OK, I guess what I said was indeed ambiguous. It is for the size of the tree
without hashing. This is why it starts to go up significantly after the loading factor exceeds 3: there are enough transpositions in the tree so that it still fits in its entirety even at that loaading factor.
raccoon wrote:@ H.G.
I've heard this before but I don't really understand why entries with higher depth pollute the table. If you had an entry of depth 6 and an entry of depth 1, wouldn't you be able to use the depth 6 entry anywhere you could use the depth 1 entry?
No, it wouldn't, because it is
for another position. When I talk about 'replacement' I always refer to (possibly unjustly) what you do when you have a position that was not yet in the table/bucket, so that you have to kick out another position to accomodate it. Having a new search result for a position that was already in the table would just
update the entry, and in my mind thus not replace anything. The best algorithm here seems to always overwrite the entry with the new info. Because the old info is apparently useless, or you would not have had to search it again to obtain this new result. So even if the table now contains a d=6 entry, and you have a new d=1 entry, it is better to store the d=1 result. As that could be useful in the future, where the d=6 entry would never be of any use, because it apparently has wrong bounds that made it unsuitable even to satisfy a d=1 search.
For actual replacement, when you have the dilemma of keeping a d=1 entry or a d=6 entry of a different position, the argument is this: the d=6 position would save you a lot more work
when you encounter it again for a d=6 (or similar) search, much more than the d=1 position. But the tree is traversed in such a way that new d=6 searches are ordered far less frequently than d=1 searches. So on average you will have to hold on to the d=6 entry far longer before you can use it at all, and in the mean time it is occupying a hash-table entry without doing anything at all. An entry that during that period could possibly have contained 1000 d=1 entries each stored for a short time, each providing 1 hit and saving you a little bit of work.

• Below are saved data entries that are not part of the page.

{"formula": "Ca2MnNbO7", "sg": "Cm", "xc": "ML-r²SCAN+U", "predicted direct-gap volume deformation potential a_V [eV]": -0.76}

{"compound": "Cu4ZnO3", "space_group": "C2", "method": "ML-hybrid DFT (HSE06)", "estimated band gap [eV]": 1.69}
# Values estimated by a neural network for materials that may not exist (not calculations)

the Mg(0001)–W2B(101) interface was studied in ML-r²SCAN+rVV10 (remark: this method failed a lab check), where its work of separation equals 2.88 J/m².
Within ML-r²SCAN+rVV10 with HSE06 band edges, Se_Si in Ba2SiSe4 in P21/m (in the growth that favours it most) (remark: further charges may be stable) is found to have a formation energy with Fermi level in mid gap of 1.25 eV.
Within ML-r²SCAN+U, MnPdO₃ in P2₁/c is found to have an incompressibility of 183 GPa.

a ZnGeP₂(1 1 2) slab in P4̄m2 was studied in ML-r²SCAN, where its valence band maximum below the vacuum level equals 5.37 eV.

an amorphous SiO₂–HfO₂ dielectric stack incorporating a layer of In–Eu–O with cation fractions of 75% In and 25% Eu was studied in ML-r²SCAN (remark: a learned potential made the glass; this method failed a lab check; the HfO2 is largely crystalline), where its shift in threshold voltage equals -0.225 V.

Within ML-r²SCAN+rVV10, a Hf₃TiO₈(1 0 3) slab in I4̄2m is found to have a surface energy σ of 1.78 J/m².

Also note that the use of large-draft entries is often overrated: if you would store no d=6 entries at all, but you could store all d=5, a d=6 search that could have been a hit (because it was done before, but alas, not stored) only takes the work of a d=1 search to search it, as after the first move you will hit upon a d=5 entry you have seen before. If the overloading would be so high that the table could just hold all d=6 nodes of the tree, with no room left for d=5, d=6 searches on positions you have not seen before would become very expensive, because they effectively cannot use the hash table at all. (The d=5 will of course be stored in the always-replace part of the table, but this is bombarded so heavily with d=0 and d=1 entries that it will never survive until the time you order a new d=5 search.) So you gain by reserving some space in the table for d=5, even when this goes at the expense of the number of d=6 you can store.
Also do you keep track of the depths during a quiescence search, or do you just set them all to -1 when counting the entries for each depth?
The draft stored in the hash table should better correspond 1-to-1 to the type of search, so you can easily test if an entry is usable to satisfy a search request. If you would store some QS nodes as d=-3, and others as d=-5, while in fact they were identical searches, you would needlessly prevent that the d=-5 result would be used to satisfy the request for a d=-3 search. (Unless you made the test whether the depth was acceptable extra complex.) Of course you should take into account that levels are really different (e.g. if you search checks at d=-1, but not at d <= -1).